> [Exercise details]
According to the supplied text, an email thread on DMA addresses and dmabuf, what does the struct dma_buf_attachment return today?

Am 22.01.25 um 15:37 schrieb Jason Gunthorpe:
>>>> My main interest has been what data structure is produced in the
>>>> attach APIs.
>>>>
>>>> Eg today we have a struct dma_buf_attachment that returns a sg_table.
>>>>
>>>> I'm expecting some kind of new data structure, lets call it "physical
>>>> list" that is some efficient coding of meta/addr/len tuples that works
>>>> well with the new DMA API. Matthew has been calling this thing phyr..
>> I would not use a data structure at all. Instead we should have something
>> like an iterator/cursor based approach similar to what the new DMA API is
>> doing.
> I'm certainly open to this idea. There may be some technical
> challenges, it is a big change from scatterlist today, and
> function-pointer-per-page sounds like bad performance if there are
> alot of pages..
>
> RDMA would probably have to stuff this immediately into something like
> a phyr anyhow because it needs to fully extent the thing being mapped
> to figure out what the HW page size and geometry should be - that
> would be trivial though, and a RDMA problem.
>
>>>> Now, if you are asking if the current dmabuf mmap callback can be
>>>> improved with the above? Maybe? phyr should have the neccessary
>>>> information inside it to populate a VMA - eventually even fully
>>>> correctly with all the right cachable/encrypted/forbidden/etc flags.
>> That won't work like this.
> Note I said "populate a VMA", ie a helper to build the VMA PTEs only.
>
>> See the exporter needs to be informed about page faults on the VMA to
>> eventually wait for operations to end and sync caches.
> All of this would still have to be provided outside in the same way as
> today.
>
>> For example we have cases with multiple devices are in the same IOMMU domain
>> and re-using their DMA address mappings.
> IMHO this is just another flavour of "private" address flow between
> two cooperating drivers.

Well that's the point. The inporter is not cooperating here.

The importer doesn't have the slightest idea that he is sharing it's DMA 
addresses with the exporter.

All the importer gets is when you want to access this information use 
this address here.

> It is not a "dma address" in the sense of a dma_addr_t that was output
> from the DMA API. I think that subtle distinction is very
> important. When I say pfn/dma address I'm really only talking about
> standard DMA API flows, used by generic drivers.
>
> IMHO, DMABUF needs a private address "escape hatch", and cooperating
> drivers should do whatever they want when using that flow. The address
> is *fully private*, so the co-operating drivers can do whatever they
> want. iommu_map in exporter and pass an IOVA? Fine! pass a PFN and
> iommu_map in the importer? Also fine! Private is private.

> [Data shown]
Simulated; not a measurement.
{"fragment": "SiI2N(C(CH3)(NCH3))(CH3)", "formula": "SiC4H9N2I2", "face": "δ-Ni₂Si(100)", "about": "Part of a network of reactions for the thermal atomic layer deposition of Ni2Si on itself. The slab was cut from the crystal at rev-vdW-DF2's lattice (a = 5.016, b = 3.715, c = 7.040 Å), and is 6.9 Å thick, with its lowest 44% of atoms held and Ni outermost. In rev-vdW-DF2 it had the lowest surface energy, by only 1 to 3%, of 57 endings of 9 low-index faces that aren't polar, each in its smallest cell, at chemical potentials midway between those of the film's equilibria with its two neighbouring solids. In rev-vdW-DF2's tests of this slab with Cl, CO and an adatom, a finer k-mesh than the energies' moved an energy of adsorption by up to 0.007 eV (0.5%), a wider cell (where the site was the same) by 0.009 eV (0.7%), and more held layers by 0.07 eV (5.0%), where the percentages are of those energies' mean size. The film is taken to be this form of the crystal, though it may grow in another, or be amorphous.", "method": "Plane-wave PAW DFT. rev-vdW-DF2 made the structures and vibrations, from starts that learned potentials proposed, and r²SCAN+rVV10, optB88-vdW and RPBE are single points on those structures. optB88-vdW is close kin to rev-vdW-DF2, so their agreement shows little, and RPBE has no dispersion, so it binds large fragments too weakly. A star marks what is adsorbed. Each fragment is alone in its cell on a clean face, where a film that grows is crowded and rough. Energies are electronic, with no zero-point energy unless they say so. The slab is Ni48Si24, with its lowest 32 atoms held, in a cell of 1.05 nm² by 25 Å, with a dipole correction. Its k-mesh is 2×2 shifted for structures and 3×3 for energies, which are extrapolated from a Gaussian smearing of 0.2 eV. Each energy had a search for lower electronic states. rev-vdW-DF2's also tested for a magnet, and the other methods have spin only where it found one. Free molecules and solids were relaxed in rev-vdW-DF2 too, in cells and meshes of their own, and each method has one cutoff for them and the slab. Atoms count as bonded within 1.22 times the sum of their covalent radii plus 0.1 Å, and hollows of different stacking aren't told apart.", "search": "The learned potential PET-MAD relaxed 112 starts, which were made by docking it at random sites. It then tried 96 changes to the lowest. Another learned potential relaxed 144 more starts. DFT relaxed 5 of the proposed structures.", "known_errors": ["Against 9 binding energies of H, O and small molecules on Ru, Rh and Ir, derived from measurements, the mean absolute error was 0.33 eV (29% of the mean size) in rev-vdW-DF2, 0.49 (43%) in r²SCAN+rVV10, 0.33 (29%) in optB88-vdW and 0.29 (25%) in RPBE. In rev-vdW-DF2, all of them were too strong. RPBE's error is mostly that of NH₃ and two alkanes, which it binds too weakly or not at all. In rev-vdW-DF2, 7 differences between them of over 0.2 eV (0.61 on average) were 25% off, and 100% had the right sign. So rev-vdW-DF2 missed our pass mark (0.2 eV and 25%, with differences under 50% off and 85% right in sign). Trends between faces are barely tested. No measured case had a halogen, a precursor or a large ligand, or was on Mo or a compound.", "A random 75 early fragments were searched again, about three times as hard and from another seed. In rev-vdW-DF2 that found a state over 0.1 eV lower (3% of a mean formation energy) in 6 of them, by at most 0.8 eV. The larger ones among them had had about 50 to 65 starts on PET-MAD, where later ones have 112."], "first_starts_that_became_something_else_on_PET-MAD": {"SiIN(C(CH3)(NCH3))(CH3)* + I*": 47, "SiN(C(CH3)(NCH3))(CH3)* + 2 I*": 16, "[CH3][N]1[C]2([CH3])[N]([CH3])[Si]12[I]* + I*": 9, "[CH3][N]1[Si]2[N]([CH3])[C]12[CH3]* + 2 I*": 4, "others": 7}, "formation_energy_eV": {"reaction": "4 CH4(g) + 2 NH3(g) + SiH4(g) + 2 HI(g) → SiI2N(C(CH3)(NCH3))(CH3)* + 9.5 H2(g)", "rev-vdW-DF2": -0.31, "r²SCAN+rVV10": -0.06, "optB88-vdW": -0.39, "RPBE": 2.86, "range": "3.25 eV, 359% of their mean size (0.33 eV without RPBE)", "signs": "differ"}, "in_rev-vdW-DF2": {"bonded": "N to 1 Ni (×2); Si to 2 Ni; I to 2 Ni", "bonds_to_the_slab_Å": {"N5–Ni(s)": [1.96], "N11–Ni(s)": [2.04], "Si16–Ni(s)": [2.19, 2.39], "I18–Ni(s)": [2.61, 2.71]}, "own_bonds_Å": {"C1–N5": 1.48, "N5–C6": 1.3, "C6–C7": 1.51, "C6–N11": 1.44, "N11–C12": 1.5, "N11–Si16": 1.91, "Si16–I17": 2.56, "Si16–I18": 2.86}, "bader_charge_e": -0.12, "bader_charges_e": {"C1": 0.29, "N5": -1.09, "C6": 0.93, "C7": 0.02, "N11": -1.29, "C12": 0.28, "Si16": 1.21, "I17": -0.45, "I18": -0.27}, "work_function_eV": {"clean": 4.95, "with_it": 3.92}, "d_band_centre_of_the_bonded_atoms_when_clean_eV": -1.46, "largest_move_of_a_slab_atom_Å": 0.4, "wavenumbers_cm-1": "22 31 46 62 71 78 95 103 127 142 184 188 195 205 237 256 289 336 345 384 427 445 519 577 630 780 934 982 1003 1043 1066 1092 1103 1132 1199 1349 1377 1400 1406 1418 1433 1435 1447 1462 1534 2924 2927 2940 2991 2998 3020 3025 3038 3075", "poses_and_their_eV_above_it_on_the_structures_mesh": [["N to 1 Ni (×2); Si to 2 Ni; I to 2 Ni", 0.0], ["N to 1 Ni; Si to 1 Ni; I to 1 Ni (×2)", 0.17], ["N to 1 Ni and 1 Si; C to 1 Ni; N to 1 Ni; Si to 2 Ni; I to 2 Ni", 0.23], ["N to 1 Ni; Si to 1 Ni and 1 Si; I to 1 Ni", 0.23]], "structure_Å": "C1 0.00 0.00 2.77; H2 -0.53 -0.62 3.51; H3 -0.75 0.45 2.11; H4 0.53 0.81 3.29; N5 0.94 -0.80 1.96; C6 1.77 -1.56 2.63; C7 1.73 -1.61 4.13; H8 2.65 -2.03 4.54; H9 1.61 -0.60 4.55; H10 0.88 -2.22 4.48; N11 2.74 -2.42 2.00; C12 2.76 -3.77 2.65; H13 1.73 -4.16 2.68; H14 3.19 -3.75 3.66; H15 3.36 -4.44 2.03; Si16 4.42 -1.65 1.52; I17 4.93 -0.03 3.43; I18 6.33 -3.71 2.07; Ni(s) 0.51 -0.36 0.10; Ni(s) 2.92 -2.72 -0.01; Ni(s) 4.76 -0.96 -0.52; Ni(s) 7.43 -3.46 -0.40; Ni(s) 5.70 -5.25 0.07"}, "doubts": ["Some of these results are doubtful; see the notes after them."], "notes_on_the_results": {"doubts": ["In DFT 1 of its 5 starts didn't stay whole, and the lowest of those became SiIN(C(CH3)(NCH3))(CH3)* + I*, so this minimum may be a high and short-lived one, whose energy is no guide to how strongly the face binds it."]}, "run_times": ["a search for a fragment's poses with the learned potential PET-MAD (90 atoms): 1,326 s on 16 vCPUs (Intel Xeon).", "relaxations with a learned potential, and not DFT (90 atoms): 32 s on one shared H100.", "rev-vdW-DF2 relaxation of a slab, 6 runs (72 to 90 atoms): 23 to 602 s each on 16 vCPUs (AMD EPYC, Intel Xeon).", "rev-vdW-DF2 single point on a slab, with a search for lower electronic states, 3 runs (72 to 90 atoms): 17 to 370 s each on 16 vCPUs (AMD EPYC).", "r²SCAN+rVV10 single point on a slab, with a search for lower electronic states, 2 runs (72 to 90 atoms): 100 to 516 s each on 16 vCPUs (AMD EPYC, Intel Xeon).", "optB88-vdW single point on a slab, with a search for lower electronic states, 2 runs (72 to 90 atoms): 37 to 47 s each on 16 vCPUs (AMD EPYC).", "RPBE single point on a slab, with a search for lower electronic states, 2 runs (72 to 90 atoms): 30 to 83 s each on 16 vCPUs (AMD EPYC, Intel Xeon).", "rev-vdW-DF2 force constants of an adsorbate by finite differences in the DFT code, 3 runs (90 atoms): 502 to 1,225 s each on 16 vCPUs (AMD EPYC, Intel Xeon)."]}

> [Answer to the problem]
A sg_table.